Testing failed because of these errors. And for instance for bias parameter they were not that small. When I replaced activation function by a continous one these errors disappeared.
So when testing gradients I replace my activation function by a continous one with same parameters. Then I know formulas are mainly ok.
Henk wrote:Test (F(x+h)-F(x))/h does not work in discontinues part of a function. For instance if f(u) = u > 0 ? u: 0.01 * u and F(x + h) > 0 but F(x ) < 0
You can't expect equality, but you should get pretty close in most cases. If your h is judiciously chosen, the probability of hitting a corner like that will be very small.
Testing failed because of these errors. And for instance for bias parameter they were not that small. When I replaced activation function by a continous one these errors disappeared.
Found another bug that may have caused these relatively large errors. So previous statement about bias parameter may not be true.

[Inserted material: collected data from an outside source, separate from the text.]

DFT results

At the PET-MAD-S 1.6+D3(BJ) (machine-learned potential) level, AlPO4 (space group Cmmm) shows an average lattice thermal conductivity at room temperature of 57.27 W/(m K) and an average lattice thermal conductivity of the isotopically pure crystal at room temperature of 57.45 W/(m K).

According to PET-OMat-S (machine-learned potential), Mg3TeS2 (space group #36) has an average lattice thermal conductivity at room temperature of 7.219 W/(m K) and an average lattice thermal conductivity of the isotopically pure crystal at room temperature of 7.457 W/(m K).

According to PET-OMat-S (machine-learned potential), Al2TeSe4 (space group #87) (pressurized to 1 GPa) has an average lattice thermal conductivity at room temperature of 4.980 W/(m K), a κ_L (⊥ c, 300 K) of 4.325 W/(m K), a lattice thermal conductivity parallel to c (300 K) of 6.289 W/(m K) and an average lattice thermal conductivity of the isotopically pure crystal at room temperature of 5.119 W/(m K).

According to r²SCAN, BaSr2Mg6N6 (space group #162) has an average lattice thermal conductivity at room temperature of 6.279 W/(m K), a κ_L (⊥ c, 300 K) of 6.931 W/(m K), a lattice thermal conductivity parallel to c (300 K) of 4.974 W/(m K) and an average lattice thermal conductivity of the isotopically pure crystal at room temperature of 6.354 W/(m K).

According to PET-OMAD-S+D3(BJ) (machine-learned potential), Al2B3N5 (space group #44) (-2% (001) biaxial strain) has an average lattice thermal conductivity at room temperature of 130.5 W/(m K) and an average lattice thermal conductivity of the isotopically pure crystal at room temperature of 135.6 W/(m K).

At the PET-MAD-S 1.6 (machine-learned potential) level, ScInCu2O4 (space group P-6m2) (2 + 2 superlattice) shows an average lattice thermal conductivity at room temperature of 14.01 W/(m K), a κ_L (⊥ c, 300 K) of 12.72 W/(m K), a lattice thermal conductivity parallel to c (300 K) of 16.57 W/(m K) and an average lattice thermal conductivity of the isotopically pure crystal at room temperature of 14.25 W/(m K).

At the r²SCAN level, spinel zinc gallate shows an average lattice thermal conductivity at room temperature of 25.79 W/(m K) and an average lattice thermal conductivity of the isotopically pure crystal at room temperature of 26.24 W/(m K). In the lab, it shows a thermal conductivity of 22.9 W/(m K) (single crystal, 295 K, 2-omega method).

At the r²SCAN level, BaAu2SnSe4 (space group #23) (remark: doubtful) shows an average lattice thermal conductivity at room temperature of 0.638 W/(m K) and an average lattice thermal conductivity of the isotopically pure crystal at room temperature of 0.641 W/(m K).

According to PBEsol, AlGaSb2 (space group #160) (2:2 superlattice) has an average lattice thermal conductivity at room temperature of 27.84 W/(m K), a κ_L (⊥ c, 300 K) of 29.53 W/(m K), a lattice thermal conductivity parallel to c (300 K) of 24.47 W/(m K) and an average lattice thermal conductivity of the isotopically pure crystal at room temperature of 28.34 W/(m K).

At the r²SCAN level, B1 magnesium selenide shows an average lattice thermal conductivity at room temperature of 11.65 W/(m K) and an average lattice thermal conductivity of the isotopically pure crystal at room temperature of 12.05 W/(m K).

According to PET-OMAD-S+D3(BJ) (machine-learned potential), ZnCdSe2 (space group #156) (2:2 superlattice) has an average lattice thermal conductivity at room temperature of 3.284 W/(m K), a κ_L (⊥ c, 300 K) of 3.470 W/(m K), a lattice thermal conductivity parallel to c (300 K) of 2.913 W/(m K) and an average lattice thermal conductivity of the isotopically pure crystal at room temperature of 3.346 W/(m K).

At the PET-OMat-S (machine-learned potential) level, chalcostibite copper antimony disulfide (space group #62) (pressurized to 6 GPa) shows an average lattice thermal conductivity at room temperature of 3.486 W/(m K) and an average lattice thermal conductivity of the isotopically pure crystal at room temperature of 3.502 W/(m K). When CuSbS2 (Pnma) at ambient pressure is measured, the thermal conductivity is 1.5 W/(m K) (300 K).

According to r²SCAN, Li2SiS3 (space group #44) has an average lattice thermal conductivity at room temperature of 11.08 W/(m K) and an average lattice thermal conductivity of the isotopically pure crystal at room temperature of 11.23 W/(m K).

According to PET-MAD-S 1.6 (machine-learned potential), BeCdO2 (space group I-42d) (at 1.5 GPa) has an average lattice thermal conductivity at room temperature of 8.319 W/(m K), a κ_L (⊥ c, 300 K) of 9.100 W/(m K), a lattice thermal conductivity parallel to c (300 K) of 6.757 W/(m K) and an average lattice thermal conductivity of the isotopically pure crystal at room temperature of 8.492 W/(m K).

At the PBEsol level, MgHgSeTe (space group #160) (remark: doubtful: two programs disagree under PBEsol) shows an average lattice thermal conductivity at room temperature of 2.217 W/(m K), a κ_L (⊥ c, 300 K) of 2.546 W/(m K) and an average lattice thermal conductivity of the isotopically pure crystal at room temperature of 2.247 W/(m K).

According to r²SCAN, Mg5ZnO6 (space group #123) has an average lattice thermal conductivity at room temperature of 22.46 W/(m K), a κ_L (⊥ c, 300 K) of 25.92 W/(m K), a lattice thermal conductivity parallel to c (300 K) of 15.55 W/(m K) and an average lattice thermal conductivity of the isotopically pure crystal at room temperature of 23.60 W/(m K).

At the PET-MAD-S 1.6 (machine-learned potential) level, zinc tin phosphide (ZnSnP2) (space group #115) (-0.8% (001) biaxial strain) shows an average lattice thermal conductivity at room temperature of 44.37 W/(m K), a κ_L (⊥ c, 300 K) of 46.04 W/(m K), a lattice thermal conductivity parallel to c (300 K) of 41.03 W/(m K) and an average lattice thermal conductivity of the isotopically pure crystal at room temperature of 53.39 W/(m K). Measurements on unstrained ZnSnP2 (I-42d) find a thermal conductivity of 4.2 W/(m K) (polycrystal, 300 K, flash thermal diffusivity).

According to r²SCAN, NaRhSe2 (space group #160) has an average lattice thermal conductivity at room temperature of 5.135 W/(m K), a κ_L (⊥ c, 300 K) of 6.958 W/(m K), a lattice thermal conductivity parallel to c (300 K) of 1.489 W/(m K) and an average lattice thermal conductivity of the isotopically pure crystal at room temperature of 5.198 W/(m K).

According to PET-OMAD-S (machine-learned potential), sinoite (disilicon dinitride oxide) (-1.5% (010) biaxial strain) has an average lattice thermal conductivity at room temperature of 63.49 W/(m K) and an average lattice thermal conductivity of the isotopically pure crystal at room temperature of 64.36 W/(m K).

According to r²SCAN, Hg2SnSiP4 (space group #82) (remark: doubtful) has an average lattice thermal conductivity at room temperature of 2.412 W/(m K), a lattice thermal conductivity parallel to c (300 K) of 2.068 W/(m K) and an average lattice thermal conductivity of the isotopically pure crystal at room temperature of 2.440 W/(m K).

At the PET-OMat-S (machine-learned potential) level, CsPt2Se3 (space group #166) shows an average lattice thermal conductivity at room temperature of 1.420 W/(m K), a κ_L (⊥ c, 300 K) of 1.998 W/(m K), a lattice thermal conductivity parallel to c (300 K) of 0.265 W/(m K) and an average lattice thermal conductivity of the isotopically pure crystal at room temperature of 1.474 W/(m K).

According to PET-MAD-S 1.6 (machine-learned potential), GaAl4N5 (space group #82) (pressurized to 5 GPa) has an average lattice thermal conductivity at room temperature of 108.1 W/(m K), a κ_L (⊥ c, 300 K) of 112.1 W/(m K), a lattice thermal conductivity parallel to c (300 K) of 100.1 W/(m K) and an average lattice thermal conductivity of the isotopically pure crystal at room temperature of 112.5 W/(m K).

At the PET-OMat-S+D3(BJ) (machine-learned potential) level, HgZn7S6Te2 (space group #156) (+3% (0001) biaxial strain) shows an average lattice thermal conductivity at room temperature of 2.922 W/(m K), a κ_L (⊥ c, 300 K) of 3.572 W/(m K), a lattice thermal conductivity parallel to c (300 K) of 1.620 W/(m K) and an average lattice thermal conductivity of the isotopically pure crystal at room temperature of 2.976 W/(m K).

According to PET-OMat-S (machine-learned potential), NaCaSb (space group #216) has an average lattice thermal conductivity at room temperature of 4.129 W/(m K) and an average lattice thermal conductivity of the isotopically pure crystal at room temperature of 4.155 W/(m K).

At the PET-OMat-S+D3(BJ) (machine-learned potential) level, magnesium orthogermanate (Mg2GeO4) (space group #164) shows an average lattice thermal conductivity at room temperature of 6.832 W/(m K), a κ_L (⊥ c, 300 K) of 5.041 W/(m K), a lattice thermal conductivity parallel to c (300 K) of 10.41 W/(m K) and an average lattice thermal conductivity of the isotopically pure crystal at room temperature of 6.986 W/(m K).

At the PET-OMat-S+D3(BJ) (machine-learned potential) level, Zn5S2Se3 (space group R3m) shows an average lattice thermal conductivity at room temperature of 13.21 W/(m K), a κ_L (⊥ c, 300 K) of 14.34 W/(m K), a lattice thermal conductivity parallel to c (300 K) of 10.95 W/(m K) and an average lattice thermal conductivity of the isotopically pure crystal at room temperature of 13.78 W/(m K).

At the PET-OMAD-S (machine-learned potential) level, Al2NP (space group #26) (pressurized to 8 GPa) shows an average lattice thermal conductivity at room temperature of 46.28 W/(m K) and an average lattice thermal conductivity of the isotopically pure crystal at room temperature of 46.29 W/(m K).

At the r²SCAN level, delafossite LaCuO2 (space group #166) shows an average lattice thermal conductivity at room temperature of 14.70 W/(m K), a κ_L (⊥ c, 300 K) of 12.39 W/(m K), a lattice thermal conductivity parallel to c (300 K) of 19.33 W/(m K) and an average lattice thermal conductivity of the isotopically pure crystal at room temperature of 14.76 W/(m K).

According to PET-MAD-S 1.6 (machine-learned potential), B2AsSb (space group #160) has an average lattice thermal conductivity at room temperature of 254.0 W/(m K), a κ_L (⊥ c, 300 K) of 301.6 W/(m K), a lattice thermal conductivity parallel to c (300 K) of 158.8 W/(m K) and an average lattice thermal conductivity of the isotopically pure crystal at room temperature of 312.7 W/(m K).

According to r²SCAN, zinc-blende ZnS (space group F-43m) has an average lattice thermal conductivity at room temperature of 34.81 W/(m K) and an average lattice thermal conductivity of the isotopically pure crystal at room temperature of 39.62 W/(m K). When it is measured, the thermal conductivity is 27 W/(m K) (m-ZnS grade).

At the PET-OMat-S (machine-learned potential) level, Al3PSb2 (space group I-4m2) (at 6 GPa) shows an average lattice thermal conductivity at room temperature of 17.84 W/(m K), a κ_L (⊥ c, 300 K) of 20.36 W/(m K) and an average lattice thermal conductivity of the isotopically pure crystal at room temperature of 18.00 W/(m K).

At the PET-OMAD-S (machine-learned potential) level, cubic calcium fluoride (uniaxial [111] strain of -2.25%) shows an average lattice thermal conductivity at room temperature of 9.333 W/(m K), a κ_L (⊥ c, 300 K) of 8.534 W/(m K), a lattice thermal conductivity parallel to c (300 K) of 10.93 W/(m K) and an average lattice thermal conductivity of the isotopically pure crystal at room temperature of 9.380 W/(m K). In experiments on unstrained CaF2 (Fm-3m), the thermal conductivity is 10 W/(m K) (300 K). In experiments on unstrained CaF2 (cubic, Fm-3m), the thermal conductivity is 9.71 W/(m K) (single crystal, 309 K).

Henk wrote:I looked at batch normalization. But my network does not use mini-batches and computes gradient for loss over one training example.
I read that probably ELU or SELU might help and is faster than using batch normalization. If not then I switch over to mini batches.
I logged on for the sole purpose of saying this, but implement mini-batching as your top priority. It's going to stabilize everything you're doing by some massive amount.
Henk wrote:I looked at batch normalization. But my network does not use mini-batches and computes gradient for loss over one training example.
I read that probably ELU or SELU might help and is faster than using batch normalization. If not then I switch over to mini batches.
I logged on for the sole purpose of saying this, but implement mini-batching as your top priority. It's going to stabilize everything you're doing by some massive amount.
Using SELU now. Some say it's the best others are not so enthusiastic about it. I think I have to calculate variance and mean of the input values and see if it works or not.